Balance Sheets basically mirror the financial health of an organization specifically at the end of the scheduled financial period. Balance sheets answer all questions regarding the financial condition and are extensively referred and analyzed by equity shareholders, banks, investors and vendors.
Balance Sheet analysis also provides management with insights into income trends, debt standing and long-term financial consistency, all of which are crucial towards planning and execution of vital business policies. Balance sheet also functions as an indicator to the amount of debt that can be lent to the organization.
Lets look at some of the elements that make up the balance sheet.
In the balance sheet assets are categorized into Fixed and Liquid Assets.

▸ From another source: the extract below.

Estimates for ideal, clean interfaces

{"formula": "cubic RbBr(100)/tetragonal Cu₂ZnGeS₄(001)", "xc": "surrogate r²SCAN+rVV10", "W_sep [J/m²]": 0.32}
{"formula": "trigonal Ti₃O(0001)/cubic MgPd(111)", "xc": "surrogate r²SCAN+rVV10", "W_sep [J/m²]": 3.66}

Real Estate, vehicles, machinery and everything that cannot be converted into immediate cash are categorized as Fixed Assets. Any assets that guarantee immediate conversion to cash are categorized as Liquid Assets.
Liabilities is the debt owned by the organization to its creditors, be it banks, vendors and even the salary it owes to the employees. Total liabilities gives a clear indication of the total money that an organization is obliged to pay in the short term and long term period.
Money readily available in the form of cash reserves at the end of accounting period are depicted as cash in the balance sheet.
Raw materials or any material that can be invested into making of the finished product and currently stored by the organization is entered into the balance sheet as Stock.
At any given point of time, the total liabilities must match up with the total assets of the organization in the balance sheet.